War, on the other hand, is an offensive operation. It requires optimisation of war assets across various war-fighting domains, namely, land, air, sea, space, cyber, electromagnetic, and psychological. To do so, all constituents responsible for these domains should understand each other's doctrines and core competencies, plan and train together to achieved military objectives which compel the enemy to mend his ways. In our case, it would be to force Pakistan to end or minimise its proxy war against India. Thus, while battles can be fought by individual services' like the army, air force and navy, wars must be fought by the military.

Given this, how can the 'surgical strikes', a tactical level operation, produce results? No wonder, the much-hyped September 2016 surgical strikes were a military setback. By announcing immediately after the strikes, that no more were planned, India confirmed its unpreparedness for escalation. Given this, the Pakistan Army has little need to reassess its proxy war, which is paying it fulsome dividends, at the military and political levels.

At the military level, the army's war-fighting capabilities have been blunted with little hope of redemption. Twenty-eight years of proxy war, where a generation of army leadership has gained expertise in counter-terror operations and risen in ranks, has removed them from advances in war-fighting. Why else would the Army Chief proclaim that the Indian Army is ready to fight the two-and-a-half-front war, when even the single front appears unmanageable? Who exactly believes the Army Chief when media is full of reports on lack of modernisation and military reforms? 
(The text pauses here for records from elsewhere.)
CuAl3As2Te2 (P-4m2, tetragonal) was studied in DFT-PBEsol, where its lowest zone-centre optic mode frequency (negative when imaginary) equals 48.17 1/cm.

LaIrRhPt3 (Imma, orthorhombic) was studied in SevenNet-l3i5 (machine-learned potential), where its lowest zone-centre optic mode frequency (negative when imaginary) equals 36.58 1/cm.

CuAu-ordered Ga2PAs was studied in DFT-PBEsol, where its lowest zone-centre optic mode frequency (negative when imaginary) equals 85.30 1/cm.

FeAlGe (I4mm, tetragonal) was studied in DFT-PBEsol, where its lowest zone-centre optic mode frequency (negative when imaginary) equals 202.4 1/cm.

HfSn4Se10 (P-3m1) was studied in SevenNet-0+D3(BJ) (machine-learned potential) (remark: doubtful: it relaxed to a cell whose proportions differ from the given one's by over 8%), where its lowest zone-centre optic mode frequency (negative when imaginary) equals 11.93 1/cm.

Within r2SCAN+D3(BJ), MnIrO4 (P21, monoclinic) (remark: doubtful) is found to have a lowest zone-centre optic mode frequency (negative when imaginary) of 29.85 1/cm.

Ca6In2O (Fm-3m, cubic) was studied in SevenNet-0 (machine-learned potential), where its lowest zone-centre optic mode frequency (negative when imaginary) equals 44.90 1/cm.

Within SevenNet-0 (machine-learned potential), Nb2Co8NiAl (P3m1, trigonal) is found to have a lowest zone-centre optic mode frequency (negative when imaginary) of -49.24 1/cm.

Pt12In2AlGa (I4/mmm, tetragonal) was studied in SevenNet-l3i5 (machine-learned potential), where its lowest zone-centre optic mode frequency (negative when imaginary) equals 29.58 1/cm.

BaSrHg2Sb2 (P-3m1, trigonal) was studied in PET-MAD-S 1.6 (machine-learned potential), where its lowest zone-centre optic mode frequency (negative when imaginary) equals 28.05 1/cm.

Within hybrid DFT (HSE06), LaHgGa (P63/mmc, hexagonal) is found to have a lowest zone-centre optic mode frequency (negative when imaginary) of -148.3 1/cm.

Ti4CrS4 (I4/m) was studied in MACE-MPA-0 (machine-learned potential), where its lowest zone-centre optic mode frequency (negative when imaginary) equals 109.0 1/cm.

Cs2LiCrH6 (P-3m1) was studied in MACE-MPA-0 (machine-learned potential), where its lowest zone-centre optic mode frequency (negative when imaginary) equals 48.03 1/cm.

Within DFT (r2SCAN), Pt4In3Tl (Fmmm, orthorhombic) is found to have a lowest zone-centre optic mode frequency (negative when imaginary) of 23.40 1/cm.

Within SevenNet-l3i5 (machine-learned potential), Nb3AlN2 (P63/mmc, hexagonal) is found to have a lowest zone-centre optic mode frequency (negative when imaginary) of 49.76 1/cm.

Within hybrid DFT (HSE06), Ba2Pd6GeAs (R-3m) is found to have a lowest zone-centre optic mode frequency (negative when imaginary) of 51.36 1/cm.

This precisely is the biggest military dividend of the proxy war for the Pakistan Army. In 1990, when the Indian Army had inducted huge numbers to quell the insurgency in Jammu and Kashmir, Pakistan, worried about a sudden attack by the numerically double Indian Army, has approached the United States. In 2018, unable to end Pakistan's proxy war, India has repeatedly asked the United States to help end cross-border terrorism.

At the political level, Pakistan, at low cost to itself, has managed to support the unrest within Kashmir. This is not all. Under the pretext that India has superior conventional war-fighting capabilities (a myth created and perpetrated by Indians), Pakistan has increased its fissile material stocks and the variety of nuclear weapons. 

Strangely, all this has not perturbed the Modi government, supposedly a better custodian of national security than the previous government, because clearly the focus is elsewhere. After all, General Rawat was handpicked by it for his expertise in counter-terror operations, and not war-fighting.